WARNING: such a "dummy merge", as is recommended by @Martin_Geisler, can really mess you up, if later you want to do a true merge of the two branches. The dummy merge will be recorded, and say that you merge into the branch you did the dummy merge to -- you will not see the changes. Or if you merge into the other branch, the changes on that other branch will be undone.
If all you want is to copy an entire file from one branch to another, you can simply do:
hg update -r to-branch
hg revert -r from-branch file
hg ci -m 'copied single file from from-branch to to-branch
If you want to select different parts of that file, then "hg record"
is useful.
I just did this on my home directory .hgignore.

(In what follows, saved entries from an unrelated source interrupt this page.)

Simulation summary

When a Zn atom (bonded to 4 O; 3.63 Å from the defect) at an O vacancy (charge +2; the missing O was bonded to 2 In and 1 Zn; nearest metals In at 2.3 Å, Zn at 2.3 Å, In at 2.7 Å, Zn at 2.8 Å and Zn at 2.9 Å) in amorphous In-Zn mixed oxide with a molar In-to-Zn ratio of 1:3 is calculated with HSE06 on r2SCAN geometries (remark: such values missed their lab check; a learned potential made the glass), the C_Q (e²qQ/h) of ⁶⁷Zn is -18.7 MHz.
When gaseous SiH2FI (name: fluoroiodosilane) is calculated with CCSD(T)//ωB97X-D3(BJ) (remark: not checked against measurements), the AEA is 0.39 eV and the E(neutral) − E(anion) at the anion's equilibrium geometry is 2.29 eV.
We ran PBEsol ΔSCF on HSE06 geometries on the mean line of the regular Al atoms inside the amorphous Al2O3 in a stack of amorphous HfO2 on amorphous Al2O3 (remark: one small model of the interface) and found that its Al 2p binding energy relative to the valence band maximum of amorphous HfO2, calibrated to one measured peak is 72.93 eV.
When gaseous NiF (name: nickel monofluoride) is calculated with binary-encounter-Bethe (BEB) theory on Hartree-Fock orbitals with an ωB97M-V threshold (remark: not checked against measurements; Hartree-Fock's electronic state may differ from DFT's), the electron-impact total ionization cross section (TICS) at 70 eV is 3.94 Å², the electron-impact total ionization cross section (TICS) at 100 eV is 4.09 Å², the electron-impact total ionization cross section (TICS) at 200 eV is 3.75 Å², the electron-impact total ionization cross section (TICS) at 500 eV is 2.59 Å² and the electron-impact total ionization cross section (TICS) at 1000 eV is 1.71 Å².
When one CO molecule in organosilicate glass (SiCOH) with CH3/Si = 2/3 (Si27C18O45H54 model) (lowest-energy interstitial site of one cell, centre 2.84 Å from the nearest pristine host atom, shortest contact with the host O···H 2.72 Å, static configuration) is calculated with r2SCAN+rVV10 (remark: the glass is a bond-switching model), the overall charge on the molecule by Bader partitioning is -0.01 e, the internuclear distance of the molecule's bond is 1.134 Å, the largest atomic displacement u_max (glass atoms only) is 0.22 Å and the strain energy of the glass network is 0.01 eV.
We ran r2SCAN-D4//ωB97X-D3(BJ) on dissociative electron attachment to gas-phase TiF3 yielding F⁻ and TiF2 (remark: not checked against measurements) and found that its minimum energy thermochemically required for the reaction at 0 K is 3.17 eV.
We ran HSE06 hybrid DFT on a nitrogen–arsenic defect pair (N_O–As_Si) in low quartz (SiO2) (charge +1, spin 1/2, about C1 symmetry, nucleus: O with 2 Si at 1.60 to 1.62 Å, 2.67 Å from the atom with the most spin) and found that its oxygen-17 hyperfine interaction tensor eigenvalue closest to zero is 5.22 MHz, its ¹⁷O principal hyperfine coupling constant (middle by magnitude) is 5.28 MHz, its ¹⁷O A-tensor eigenvalue of largest magnitude is -18.2 MHz and its core contribution to the ¹⁷O Fermi contact term is 6.31 MHz.
We ran CCSD(T)//ωB97X-D3(BJ) on the gas-phase dissociation nBuOH → nBu + OH (parent molecule: 1-butanol) (remark: not checked against measurements) and found that its bond dissociation energy D_0 is 3.97 eV.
[GFN1-xTB (tight binding)] indium aluminum phosphide (In2AlP3) in I-4m2: volume = 24.6 Å³ per atom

Simulation summary

* ordered Tl2Se2.5Te0.5 (I4/m, No. 87): HSE06 calculated band gap 0.0 eV
* LaKSeTe (R3m, No. 160), at the lattice parameters of LaTlSeTe: PET-OMat-S (machine-learned potential) bulk modulus 30 GPa
* AuNi2In2 (I4mm, No. 107): HSE06 (remark: doubtful: it relaxed to a cell whose proportions differ from the given one's by over 8%) formation energy 0.1 eV per atom
* VTe2 (R3m), at 1 GPa: HSE06+D3(BJ) magnetic moment 0.3 μB per atom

First-principles data

Calculations on ordered Mg0.25Zn0.75S0.5Se0.5 in R3m, #160 with r²SCAN yield a formation energy from the elements of -0.83 eV per atom. Calculations on Sr3Al2Se6 in I4/mmm, #139 with HSE06 yield a DOS within ~0.4 eV of EF of 0.059 states/eV per atom. With r²SCAN, we obtain for MgZrN2 in I4_1/amd, #141 a theoretical bandgap energy of 1.00 eV. With SCAN+rVV10, we obtain for LiS8 in C2, #5 a formation energy from the elements of -0.21 eV per atom. Calculations on RuPtCuAl in F-43m, #216 with HISS yield an elastic modulus C44 of 137.6 GPa, an isotropic Poisson ratio (VRH) of 0.287, a polycrystalline longitudinal elastic wave velocity vl of 5.536 km s⁻¹, an aggregate shear-wave velocity VS of 3.023 km s⁻¹ and a ΘD (elastic) of 425.2 K. With HSE06, we obtain for WMoPt2 in P4/mmm a mean atomic volume of 15.0 Å3/atom. Calculations on Sc4AsP2Bi in P2/m, #10 with r²SCAN+rVV10 yield a DOS within ~0.4 eV of EF of 0.179 states/eV per atom. With LDA, we obtain for FeIr7 in Fm-3m, #225 (under 20 GPa pressure) (remark: not the ground state) a maximum atom-resolved spin moment of 0.000 Bohr magnetons and a spin polarization near EF of 10.62 %. Calculations on ordered Mg0.5Hg0.5S in R-3m, #166 with SevenNet-0 (machine-learned potential) yield a lowest optical phonon frequency at Γ (imaginary shown as negative) of 76.05 cm^-1. Calculations on ordered In0.75Ga0.25P0.5Sb0.5 in C2, #5 with SCAN (remark: doubtful: it includes the strain energy of another functional's geometry) yield an energy of mixing ΔE_mix (reference states: In2PSb and Ga2PSb, both in space group I-42d) of 7.810 meV/atom. Calculations on Ga2TaAsO8 in Cmmm, #65 with r²SCAN+D3(BJ) yield a lowest optical phonon frequency at Γ (imaginary shown as negative) of -64.73 cm^-1, an average high-frequency dielectric constant of 4.541 and a long-wavelength index of refraction (isotropic average) of 2.131. Calculations on GeZr2O6 in Cm, #8 with r²SCAN yield a theoretical density of 5.183 g/cm3, an average nearest-neighbor distance ⟨dNN⟩ of 1.981 angstrom, an a-axis length of 14.64 angstrom, a length of lattice vector b of 3.153 angstrom, a c of 4.873 angstrom and a lattice parameter β (conventional cell) of 90.48 deg.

If both branches have made changes to a file that you want to keep, a dirty trick would be to create a merge of the two branches using hg merge, possibly/probably on still another branch, check that in, and then copy a single file between the merge and the to-branch:
hg update -r to-branch
branch merge-branch
hg merge -r from-branch
hg ci -m 'temp merge to be discarded"
hg update -r to-branch
hg revert -r merge-branch single-file
hg ci -m 'merged single-file from from-branch to to-branch"
hg strip merge-branch
It is worth mentioning: the way to "copy a single file between branches" (or revisions, or from revision to merge, or....) is "hg revert". I.e.
hg update -r Where-you-want-to-copy-to
hg revert -r Where-you-want-to-copy-from file-you-want-to-copy
...
hg ci
For some reason I, and some of my coworkers, find this VERY confusing. "revert"=="copy" ... makes sense for some usage patterns, but not all.